If not for people actively exchanging those drugs for those coins, the value wouldn't be realized in the first place.
 
If your dollar is worth 2x more in a month, why would you spend any of it on unnecessary things today?
Because you are confident that the unnecessary thing you spent it on is of durable value, and offers utility as it appreciates.
Nothing appreciates in value in deflation. In August the Washer Machine is 0.0013 Bitcoin. In October it is 0.0011 Bitcoin. If you bought in August, your washer isn't worth more in October. It isn't worth anything really. It is durable good that cost you more in August than in October.
The property I sold in Boulder County is worth several times what I sold it for 30 years ago. I knew it would appreciate when I sold it. The "unnecessary" property I bought with the proceeds of that sale has appreciated even more, but the point is that I have enjoyed it much more than I'd have enjoyed the property I sold, had I not sold it.

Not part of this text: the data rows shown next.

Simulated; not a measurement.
{"formula": "CaZr(BO3)2", "space_group": "R-3", "property": "Seebeck coefficient against doping and temperature", "of": {"carriers": "holes"}, "method": {"name": "Boltzmann equation at a constant relaxation time, on r²SCAN's bands with spin–orbit coupling", "program": "The DFT code and BoltzTraP2 26.3.1", "known_error": "In our only tests with gaps over 1 eV in r²SCAN, on three oxides and TiCoSb, whose gaps reach 2.2 eV, it fell short of all 14 measured coefficients, typically by a third."}, "notes": ["BoltzTraP2 interpolated the bands from 135 k-points that symmetry leaves distinct, and misses further points near the edges by about 1 meV.", "Each mass is that of one parabolic band with as many holes and the same conductivity or Seebeck coefficient.", "The values without an axis are for grains of all orientations side by side.", "While one sign of carrier conducts, the coefficient depends on how the relaxation time changes with energy, and not on its length. The second set of values has scattering in proportion to the density of states, which in doped crystals missed measurements by more, nearly always falling short, and sometimes had the wrong sign.", "Doping only moves the Fermi level in the static crystal's bands, which is crude at 10²¹ per cm³. Phonon drag and polarons are left out, and whether the crystal can be so doped or so heated isn't calculated.", "The remaining notes are on the crystal's structure and ground state.", "The gap in r²SCAN is typically 20 to 30% too narrow, by our tests."], "caution": "Some of these results are doubtful; see the notes after them.", "structure": {"cell": {"a": 4.938, "c": 16.123}, "sites": [["Ca", "3a", 0, 0, 0], ["Zr", "3b", 0, 0, 0.5], ["B", "6c", 0, 0, 0.2436], ["O", "18f", 0.0331, 0.2937, 0.2441]], "relaxed_in": "r²SCAN", "starting_structure": "a calculated one, made by putting other elements into a structure from the Materials Project or the Crystallography Open Database and relaxing it with the learned potential PET-OMat"}, "values": {"net_doping_per_cm3": [1e+18, 1e+19, 1e+20, 1e+21], "seebeck_coefficient_microvolt_per_K": {"300 K": [704, 506, 311, 141], "600 K": [792, 594, 396, 204], "900 K": [832, 634, 435, 238]}, "seebeck_coefficient_with_scattering_by_density_of_states_microvolt_per_K": {"300 K": [626, 428, 235, 70], "600 K": [729, 531, 334, 148], "900 K": [786, 587, 390, 197]}, "seebeck_coefficient_by_axis_microvolt_per_K": {"a": {"300 K": [709, 511, 316, 146], "600 K": [796, 598, 400, 207], "900 K": [833, 635, 436, 239]}, "c": {"300 K": [672, 474, 278, 100], "600 K": [760, 561, 364, 174], "900 K": [822, 623, 426, 234]}}, "conductivity_over_relaxation_time_1e18_per_ohm_m_s": {"300 K": [0.012, 0.12, 1.2, 10], "600 K": [0.0082, 0.082, 0.81, 7.4], "900 K": [0.006, 0.06, 0.6, 5.6]}, "conductivity_over_relaxation_time_by_axis_1e18_per_ohm_m_s": {"a": {"300 K": [0.015, 0.15, 1.5, 14], "600 K": [0.011, 0.11, 1.1, 10], "900 K": [0.0082, 0.082, 0.82, 7.7]}, "c": {"300 K": [0.0049, 0.049, 0.47, 3.4], "600 K": [0.0026, 0.025, 0.25, 2.1], "900 K": [0.0017, 0.017, 0.17, 1.5]}}, "fermi_level_below_the_valence_band_top_eV": {"300 K": [-0.15, -0.09, -0.02, 0.05], "600 K": [-0.36, -0.24, -0.12, 0.01], "900 K": [-0.6, -0.42, -0.24, -0.05]}, "conductivity_mass_in_electron_masses": {"300 K": [2.4, 2.4, 2.4, 2.8], "600 K": [3.4, 3.4, 3.5, 3.8], "900 K": [4.7, 4.7, 4.7, 5.0]}, "seebeck_mass_in_electron_masses": {"300 K": [5.1, 5.1, 5.2, 5.6], "600 K": [5.1, 5.1, 5.1, 5.0], "900 K": [4.6, 4.6, 4.6, 4.4]}, "highest_power_factor_over_relaxation_time_1e10_W_per_m_K2_s": {"300 K": 20, "600 K": 31, "900 K": 32}, "doping_at_that_power_factor_per_cm3": {"300 K": 1e+21, "600 K": 1e+21, "900 K": 1e+21}, "seebeck_coefficient_at_that_power_factor_microvolt_per_K": {"300 K": 143, "600 K": 204, "900 K": 238}, "gap_of_these_bands_eV": 5.05}, "ground_state": {"method": "r²SCAN", "program": "dft", "energy_above_hull_meV_per_atom": 9, "magnetic_order": "none"}, "notes_on_the_results": {"notes": ["The bands have a gap of 5.05 eV, against a gap of 5.05 eV without spin–orbit coupling.", "Within 0.3 eV of their top, the valence bands have maxima at the zone-boundary point k = (0, 0.5, 1) (3 valleys), at a point near k = (0.66, −0.34, 0.03) (6 valleys, 0.25 eV lower) and at Γ (one valley, 0.26 eV lower). Here k is in the reciprocal axes of the conventional cell. Valleys with a barrier of under 15 meV between them count as one.", "The highest power factor is sought among the dopings of 10¹⁷ to 10²¹ per cm³ that give the coefficient the carriers' own sign, and leave the Fermi level within 0.5 eV of the gap. At 600 and 900 K it is still rising at one of those limits."]}, "run_times": {"this_property": ["r²SCAN+SOC single point with band energies, 2 runs (10 atoms, 98 k-points): 8 s (bands at 74 k-points) and 10 s (bands at 85 k-points) on 16 vCPUs (AMD EPYC).", "BoltzTraP2, band interpolation and Boltzmann transport (10 atoms, 11 bands, 135 irreducible k-points): 8 s on 4 vCPUs (Intel Xeon).", "BoltzTraP2, band interpolation and search for valleys (10 atoms, 11 bands, 135 irreducible k-points): 2 s on 4 vCPUs (Intel Xeon).", "Together these used 5.5 vCPU-minutes."]}}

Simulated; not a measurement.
{"formula": "Ho2RhIn8", "space_group": "P4/mmm", "property": "optical response and colour of a metal", "method": {"name": "r²SCAN", "program": "our DFT code", "known_error": "In our tests on 21 metals, its reflectance near 633 nm missed the measured one by 4 percentage points in the median, but by 19 to 28 in copper, TiN and AuAl₂, and in an earlier test by 38 in VN."}, "notes": ["The spectrum is that of independent particles, without local fields or spin–orbit coupling. The free electrons' damping isn't calculated, but taken as 0.1 eV. The transitions between bands are smeared by 0.1 eV, and their lifetimes, which would smooth peaks and dips, are left out.", "A reflectance is a flat surface's at normal incidence, and the colour is that of its mirror reflection in daylight. They and ε are means over polarisations. The film is free-standing and has that mean ε, and the sunlight is AM1.5G. The sphere is far smaller than the wavelength, and a value for a range is a mean over photon energy.", "The 4f electrons of Ho are held in the core, so every transition from or to them is missing.", "The lowest plasmon is taken as the first energy at which ε₁ rises through zero with an ε₂ under 2, or under 5 if that zero is sharp. The strongest peak of energy loss can lie far higher. Over 8 eV ε₁ often grazes zero, so the plasmon can be many eV wide, and another zero could have counted. Its energy hasn't been tested against measurement.", "The remaining notes are on the crystal's structure and ground state.", "Ho is calculated as trivalent, with its 4f electrons held in the core, so their moment and levels are left out. Its PAW file is pslibrary's, regenerated with an added f projector that was set by agreement with VASP."], "values": {"unscreened_plasma_energy_of_free_electrons_eV": 4.94, "least_unscreened_plasma_energy_over_polarisations_eV": 3.65, "polarisation_of_plasmon_and_onset": "across c", "lowest_plasmon_eV": 12.33, "interband_onset_eV": null, "reflectance_percent": {"450 nm": 64, "550 nm": 65, "633 nm": 63, "650 nm": 64}, "permittivity_at_633_nm": {"ε1": -5.8, "ε2": 27}, "interband_ε2": {"0.5 eV": 44, "0.75 eV": 39, "1 eV": 43, "1.25 eV": 38, "1.5 eV": 34, "2 eV": 27, "3 eV": 12, "5 eV": 6.8}, "plasmonic_quality_−ε1/ε2_at_633_nm": 0.21, "colour_CIELAB": {"L*": 84, "a*": -2, "b*": 1, "C*": 2}, "sunlight_absorbed_by_an_opaque_piece_percent": 34, "daylight_through_a_10_nm_film_percent": 16, "width_of_hyperbolic_range_eV": 0.0, "absorption_of_a_small_sphere_in_water_um2_per_um3": {"400 to 700 nm": 13, "700 to 1350 nm": 4.0}, "mean_interband_ε2_from_800_to_2500_nm": 39}, "structure": {"cell": {"a": 4.605, "c": 12.014}, "sites": [["Ho", "2g", 0, 0, 0.3098], ["Rh", "1a", 0, 0, 0], ["In", "2e", 0, 0.5, 0.5], ["In", "2h", 0.5, 0.5, 0.3081], ["In", "4i", 0, 0.5, 0.1237]], "relaxed_in": "r²SCAN", "starting_structure": "a calculated one from the Open Quantum Materials Database"}, "ground_state": {"method": "r²SCAN", "program": "our DFT code", "energy_above_hull_meV_per_atom": 0, "magnetic_order_without_4f_moments": "none"}, "notes_on_the_results": {"notes": ["The free electrons' plasma energy is 4.94 eV (5.5 across c and 3.6 along c). The plasmon is given for light polarised across c, where the crystal conducts best. With the transitions between bands, the lowest plasmon lies at 12.33 eV, where that polarisation's ε₁ rises through zero and ε₂, with the free electrons' part, is 0.40.", "For light polarised across c, the ε₂ of the transitions between bands is already over 1 at 0.3 eV, the lowest energy that is looked at, so no onset is given. A clear window, in which it stays under 1 just above the plasmon, is looked for only where the plasmon lies under 5 eV.", "At 633 nm, by axis, ε is −9.8 + 25i across c and 2.3 + 32i along c. Depending on the polarisation, it reflects 65% across c and 60% along c, a contrast of 5 points.", "The absorption of a small sphere of it in water has no strong, clear peak between 0.5 and 5 eV, but rises to 78 μm² per μm³ by 5 eV. The sphere's plasmon needs ε₁ near −3.5 and a small ε₂.", "From 0.62 eV to 1.09 eV, ε₁ is negative for one polarisation and positive for another, and that is the widest of several such stretches. But to count as hyperbolic it has to be larger in size than ε₂ in both, and no such range is 0.05 eV wide. Within that stretch it comes nearest at 0.88 eV, where ε is −13 + 38i across c and 13 + 55i along c."]}, "run_times": {"this_property": ["Our DFT code, r²SCAN single point with independent-particle optics (11 atoms, 256 k-points, 87 empty bands): 62 min on 4 vCPUs (AMD EPYC)."]}}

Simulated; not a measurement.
{"formula": "La2PtCu3As4", "space_group": "P-4m2", "property": "optical response and colour of a metal", "method": {"name": "r²SCAN", "program": "dft", "known_error": "In our tests on 21 metals, its reflectance near 633 nm missed the measured one by 4 percentage points in the median, but by 19 to 28 in copper, TiN and AuAl₂, and in an earlier test by 38 in VN."}, "notes": ["The spectrum is that of independent particles, without local fields or spin–orbit coupling. The free electrons' damping isn't calculated, but taken as 0.1 eV. The transitions between bands are smeared by 0.1 eV, and their lifetimes, which would smooth peaks and dips, are left out.", "A reflectance is a flat surface's at normal incidence, and the colour is that of its mirror reflection in daylight. They and ε are means over polarisations. The film is free-standing and has that mean ε, and the sunlight is AM1.5G. The sphere is far smaller than the wavelength, and a value for a range is a mean over photon energy.", "r²SCAN puts the filled d bands of Cu too high, so any transitions from them begin too low, in a true metal by some tenths of an eV. r²SCAN misplaces the f levels of La, so the transitions from or to them are unreliable.", "The lowest plasmon is taken as the first energy at which ε₁ rises through zero with an ε₂ under 2, or under 5 if that zero is sharp. The strongest peak of energy loss can lie far higher. Over 8 eV ε₁ often grazes zero, so the plasmon can be many eV wide, and another zero could have counted. Its energy hasn't been tested against measurement."], "values": {"unscreened_plasma_energy_of_free_electrons_eV": 4.08, "least_unscreened_plasma_energy_over_polarisations_eV": 2.1, "polarisation_of_plasmon_and_onset": "across c", "lowest_plasmon_eV": 14.94, "interband_onset_eV": null, "reflectance_percent": {"450 nm": 51, "550 nm": 52, "633 nm": 52, "650 nm": 52}, "permittivity_at_633_nm": {"ε1": 3.9, "ε2": 21}, "interband_ε2": {"0.5 eV": 44, "0.75 eV": 28, "1 eV": 17, "1.25 eV": 15, "1.5 eV": 18, "2 eV": 21, "3 eV": 13, "5 eV": 8.4}, "colour_CIELAB": {"L*": 77, "a*": 0, "b*": 1, "C*": 1}, "sunlight_absorbed_by_an_opaque_piece_percent": 46, "daylight_through_a_10_nm_film_percent": 23, "width_of_hyperbolic_range_eV": 0.0, "absorption_of_a_small_sphere_in_water_um2_per_um3": {"400 to 700 nm": 15, "700 to 1350 nm": 5.8}, "mean_interband_ε2_from_800_to_2500_nm": 23}, "structure": {"cell": {"a": 4.381, "c": 9.755}, "sites": [["La", "2g", 0, 0.5, 0.2475], ["Pt", "1a", 0, 0, 0], ["Cu", "1b", 0.5, 0.5, 0], ["Cu", "2g", 0, 0.5, 0.6181], ["As", "1c", 0.5, 0.5, 0.5], ["As", "1d", 0, 0, 0.5], ["As", "2g", 0, 0.5, 0.8638]], "relaxed_in": "r²SCAN", "starting_structure": "a calculated one from the Alexandria database"}, "ground_state": {"method": "r²SCAN", "program": "dft", "energy_above_hull_meV_per_atom": 108, "magnetic_order": "none"}, "notes_on_the_results": {"notes": ["The free electrons' plasma energy is 4.08 eV (4.8 across c and 2.1 along c). The plasmon is given for light polarised across c, where the crystal conducts best. That polarisation's ε₁ first rises through zero at 1.37 eV, but with an ε₂ of 17 that is too damped to count as a plasmon. The lowest zero that is sharp, or has little loss, is the plasmon at 14.94 eV.", "Up to 8 eV, the mean ε₂ of the transitions between bands has local peaks of 21 at 1.8 eV and 9.1 at 6.2 eV. For light polarised across c, the ε₂ of the transitions between bands is already over 1 at 0.3 eV, the lowest energy that is looked at, so no onset is given. A clear window, in which it stays under 1 just above the plasmon, is looked for only where the plasmon lies under 5 eV.", "The absorption of a small sphere of it in water has no strong, clear peak between 0.5 and 5 eV, but rises to 56 μm² per μm³ by 5 eV. The sphere's plasmon needs ε₁ near −3.5 and a small ε₂.", "From 2.25 eV to 3.32 eV, ε₁ is negative for one polarisation and positive for another, and that is the widest of several such stretches. But to count as hyperbolic it has to be larger in size than ε₂ in both, and no such range is 0.05 eV wide. Within that stretch it comes nearest at 2.80 eV, where ε is −2.8 + 14i across c and 3.5 + 16i along c."]}, "run_times": {"this_property": ["r²SCAN single point with independent-particle optics (10 atoms, 294 k-points, 147-point k-mesh for the optics, 164 bands, k·p interpolation between the k-points): 1.9 min on 4 vCPUs (AMD EPYC)."]}}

This isn't relevant when talking about a broader economy when people are slowing down spending because tomorrow their holdings are worth more... or a week from now... or their holdings suddenly drop and they want to wait for it to rise up again so they can spend less to get the same thing. This is the inherent problem with volatility.

Which does make think of another problem. What is Bitcoin worth without another currency to trade it for? It is like Bitcoin usurps the regulated benefits of a standard currency, because without Euros or Dollars or Renminbi, what is the basis for the value of Bitcoin and all other digital currencies?
 
Nothing appreciates in value in deflation.
Not true; by definition MONEY is worth more.
In August the Washer Machine is 0.0013 Bitcoin.
By October it’s a USED machine, and worth LESS than it was - even less than .0011 or whatever you said.
But you got USE out of it so - money well spent.
The house it was installed in might be worth 2 bitcoin in August. By October it might be worth the same (due to appreciation) or even a little less bitcoin, but in deflation you’d be able to buy more with that ~2 bitcoin if you sold the house, than you could have in August.